How then does Noûs see, and what does it see? How did it come into existence at all and arise from the One so as to be able to see? The soul now knows that these things must be, but longs to answer the question repeatedly discussed, even by the ancient philosophers, how from the One, if It is such as we say It is, a multiplicity or a duality or a number come into existence. Why did It not remain by Itself? How did so great a multitude flow from It as that which we see to exist in beings but think it right to refer back to the One?

Let us speak of it in this way, first invoking God Himself, not in spoken words, but reaching out with our soul into prayer to Him; for in this way we can pray alone to Him Alone. The man who contemplates Him, as if inside the temple,1 existing by Himself, remaining quiet beyond all things, must contemplate what correspond to the images already standing outside the temple, or rather that one image which appeared first; and this is the way in which it appeared. Everything which is moved must have some end to which it moves. The One has no such end, so we must not consider that It moves.
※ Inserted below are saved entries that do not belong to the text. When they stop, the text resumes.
Relaxed structures: Hf2MoRu

In Hf2MoRu, one Ru atom in 8 was replaced by Mn, Ni or Au. All runs used one cell of 32 atoms, in which the atoms and the lattice relaxed.

Hf2MoRu (P4/mmm), relaxed in SG4 (VASP):
{"group": "P4/mmm", "cell": {"a": 3.227, "c": 6.567}, "sites": [["Hf", "2g", 0, 0, 0.2556], ["Mo", "1c", 0.5, 0.5, 0], ["Ru", "1d", 0.5, 0.5, 0.5]]}

Hf2MoRu (P4/mmm), relaxed in r2SCAN+rVV10 (our DFT code):
{"group": "P4/mmm", "cell": {"a": 3.239, "c": 6.602}, "sites": [["Hf", "2g", 0, 0, 0.2558], ["Mo", "1c", 0.5, 0.5, 0], ["Ru", "1d", 0.5, 0.5, 0.5]]}

Mn substituting for Ru in Hf2MoRu (P4/mmm), 1 in 8, relaxed in r2SCAN (our DFT code):
{"group": "I4/mmm", "cell": {"a": 9.177, "c": 13.23}, "sites": [["Hf", "16n", 0, 0.2483, 0.1208], ["Hf", "16n", 0, 0.25, 0.3778], ["Mn", "2a", 0, 0, 0], ["Mo", "4d", 0, 0.5, 0.25], ["Mo", "4e", 0, 0, 0.2486], ["Mo", "8f", 0.25, 0.25, 0.25], ["Ru", "2b", 0, 0, 0.5], ["Ru", "4c", 0, 0.5, 0], ["Ru", "8h", 0.2499, 0.2499, 0.5]]}

Mn substituting for Ru in Hf2MoRu (P4/mmm), 1 in 8, relaxed in PBEsol (our DFT code):
{"group": "I4/mmm", "cell": {"a": 9.118, "c": 13.102}, "sites": [["Hf", "16n", 0, 0.2487, 0.1212], ["Hf", "16n", 0, 0.2499, 0.3774], ["Mn", "2a", 0, 0, 0], ["Mo", "4d", 0, 0.5, 0.25], ["Mo", "4e", 0, 0, 0.2482], ["Mo", "8f", 0.25, 0.25, 0.25], ["Ru", "2b", 0, 0, 0.5], ["Ru", "4c", 0, 0.5, 0], ["Ru", "8h", 0.2499, 0.2499, 0.5]]}

Mn substituting for Ru in Hf2MoRu (P4/mmm), 1 in 8, relaxed in SG4 (VASP):
{"group": "I4/mmm", "cell": {"a": 9.116, "c": 13.108}, "sites": [["Hf", "16n", 0, 0.2486, 0.121], ["Hf", "16n", 0, 0.2499, 0.3776], ["Mn", "2a", 0, 0, 0], ["Mo", "4d", 0, 0.5, 0.25], ["Mo", "4e", 0, 0, 0.2482], ["Mo", "8f", 0.25, 0.25, 0.25], ["Ru", "2b", 0, 0, 0.5], ["Ru", "4c", 0, 0.5, 0], ["Ru", "8h", 0.2499, 0.2499, 0.5]]}

Mn substituting for Ru in Hf2MoRu (P4/mmm), 1 in 8, relaxed in r2SCAN+rVV10 (our DFT code):
{"group": "I4/mmm", "cell": {"a": 9.148, "c": 13.184}, "sites": [["Hf", "16n", 0, 0.2483, 0.1208], ["Hf", "16n", 0, 0.25, 0.3778], ["Mn", "2a", 0, 0, 0], ["Mo", "4d", 0, 0.5, 0.25], ["Mo", "4e", 0, 0, 0.2486], ["Mo", "8f", 0.25, 0.25, 0.25], ["Ru", "2b", 0, 0, 0.5], ["Ru", "4c", 0, 0.5, 0], ["Ru", "8h", 0.2499, 0.2499, 0.5]]}

Ni substituting for Ru in Hf2MoRu (P4/mmm), 1 in 8, relaxed in r2SCAN (our DFT code):
{"group": "I4/mmm", "cell": {"a": 9.192, "c": 13.203}, "sites": [["Hf", "16n", 0, 0.2501, 0.3772], ["Hf", "16n", 0, 0.2503, 0.1222], ["Mo", "4d", 0, 0.5, 0.25], ["Mo", "4e", 0, 0, 0.2489], ["Mo", "8f", 0.25, 0.25, 0.25], ["Ni", "2a", 0, 0, 0], ["Ru", "2b", 0, 0, 0.5], ["Ru", "4c", 0, 0.5, 0], ["Ru", "8h", 0.2497, 0.2497, 0]]}

Ni substituting for Ru in Hf2MoRu (P4/mmm), 1 in 8, relaxed in PBEsol (our DFT code):
{"group": "I4/mmm", "cell": {"a": 9.132, "c": 13.081}, "sites": [["Hf", "16n", 0, 0.25, 0.1222], ["Hf", "16n", 0, 0.2501, 0.377], ["Mo", "4d", 0, 0.5, 0.25], ["Mo", "4e", 0, 0, 0.249], ["Mo", "8f", 0.25, 0.25, 0.25], ["Ni", "2a", 0, 0, 0], ["Ru", "2b", 0, 0, 0.5], ["Ru", "4c", 0, 0.5, 0], ["Ru", "8h", 0.25, 0.25, 0.5]]}

Ni substituting for Ru in Hf2MoRu (P4/mmm), 1 in 8, relaxed in SG4 (VASP):
{"group": "I4/mmm", "cell": {"a": 9.13, "c": 13.086}, "sites": [["Hf", "16n", 0, 0.25, 0.1221], ["Hf", "16n", 0, 0.2502, 0.3772], ["Mo", "4d", 0, 0.5, 0.25], ["Mo", "4e", 0, 0, 0.2492], ["Mo", "8f", 0.25, 0.25, 0.25], ["Ni", "2a", 0, 0, 0], ["Ru", "2b", 0, 0, 0.5], ["Ru", "4c", 0, 0.5, 0], ["Ru", "8h", 0.2499, 0.2499, 0.5]]}

Ni substituting for Ru in Hf2MoRu (P4/mmm), 1 in 8, relaxed in r2SCAN+rVV10 (our DFT code):
{"group": "I4/mmm", "cell": {"a": 9.162, "c": 13.156}, "sites": [["Hf", "16n", 0, 0.2501, 0.3772], ["Hf", "16n", 0, 0.2502, 0.1221], ["Mo", "4d", 0, 0.5, 0.25], ["Mo", "4e", 0, 0, 0.2489], ["Mo", "8f", 0.25, 0.25, 0.25], ["Ni", "2a", 0, 0, 0], ["Ru", "2b", 0, 0, 0.5], ["Ru", "4c", 0, 0.5, 0], ["Ru", "8h", 0.2498, 0.2498, 0]]}

Au substituting for Ru in Hf2MoRu (P4/mmm), 1 in 8, relaxed in r2SCAN (our DFT code):
{"group": "I4/mmm", "cell": {"a": 9.235, "c": 13.227}, "sites": [["Au", "2a", 0, 0, 0], ["Hf", "16n", 0, 0.2494, 0.3774], ["Hf", "16n", 0, 0.2553, 0.1247], ["Mo", "4d", 0, 0.5, 0.25], ["Mo", "4e", 0, 0, 0.2491], ["Mo", "8f", 0.25, 0.25, 0.25], ["Ru", "2b", 0, 0, 0.5], ["Ru", "4c", 0, 0.5, 0], ["Ru", "8h", 0.2491, 0.2491, 0.5]]}

Au substituting for Ru in Hf2MoRu (P4/mmm), 1 in 8, relaxed in PBEsol (our DFT code):
{"group": "I4/mmm", "cell": {"a": 9.175, "c": 13.102}, "sites": [["Au", "2a", 0, 0, 0], ["Hf", "16n", 0, 0.2494, 0.3772], ["Hf", "16n", 0, 0.2549, 0.1247], ["Mo", "4d", 0, 0.5, 0.25], ["Mo", "4e", 0, 0, 0.2491], ["Mo", "8f", 0.25, 0.25, 0.25], ["Ru", "2b", 0, 0, 0.5], ["Ru", "4c", 0, 0.5, 0], ["Ru", "8h", 0.249, 0.249, 0.5]]}

Au substituting for Ru in Hf2MoRu (P4/mmm), 1 in 8, relaxed in SG4 (VASP):
{"group": "I4/mmm", "cell": {"a": 9.172, "c": 13.107}, "sites": [["Au", "2a", 0, 0, 0], ["Hf", "16n", 0, 0.2494, 0.3773], ["Hf", "16n", 0, 0.2549, 0.1245], ["Mo", "4d", 0, 0.5, 0.25], ["Mo", "4e", 0, 0, 0.2491], ["Mo", "8f", 0.25, 0.25, 0.25], ["Ru", "2b", 0, 0, 0.5], ["Ru", "4c", 0, 0.5, 0], ["Ru", "8h", 0.249, 0.249, 0.5]]}

Au substituting for Ru in Hf2MoRu (P4/mmm), 1 in 8, relaxed in r2SCAN+rVV10 (our DFT code):
{"group": "I4/mmm", "cell": {"a": 9.205, "c": 13.18}, "sites": [["Au", "2a", 0, 0, 0], ["Hf", "16n", 0, 0.2494, 0.3774], ["Hf", "16n", 0, 0.2551, 0.1246], ["Mo", "4d", 0, 0.5, 0.25], ["Mo", "4e", 0, 0, 0.2491], ["Mo", "8f", 0.25, 0.25, 0.25], ["Ru", "2b", 0, 0, 0.5], ["Ru", "4c", 0, 0.5, 0], ["Ru", "8h", 0.2492, 0.2492, 0.5]]}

If anything comes into being after It, we must think that it necessarily does so while the One remains continually turned towards Itself.1 We must admit then that what comes into being from the One does so without the One being moved: for if anything came into being as a result of the One’s being moved, it would be the third starting from the One, not the second, since it would come after the movement. So if there is a second after the One it must have come to be without the One moving at all, without any inclination or act of will or any sort of activity on Its part.

How did it come to be then? And what are we to think of as surrounding the One in Its repose? It must be a radiation from It while It remains unchanged, just like the bright light which surrounds the sun, which remains unchanged though the light springs from it continually. Everything that exists as long as it remains in being, necessarily produces from its own substance, in dependence on its present power, a surrounding reality directed towards the external world, a kind of image of the archetype from which it was produced. Thus fire produces its heat: snow does not only keep its cold inside itself. Perfumed things show this particularly clearly. As long as they exist they diffuse something from themselves around them which everything near them enjoys. Again, all things when they come to perfection produce. The One is always perfect and therefore produces everlastingly; and Its product is less than Itself. What then must we say about the Most Perfect? Nothing can come from It except that which is next greatest after It. Noûs is next to It in greatness and second to It; for Noûs sees It and needs It alone; but It has no need of Noûs. That which derives from something greater than Noûs is Noûs itself, which is greater than all things, because other things come after it. So Soul is a Logos and a kind of activity of Noûs, as Noûs is of the One.


  1. When we are discussing eternal realities we must not let coming into being in time be an obstacle to our thought; in the discussion we speak of them coming into being to indicate their causal connexion and their order.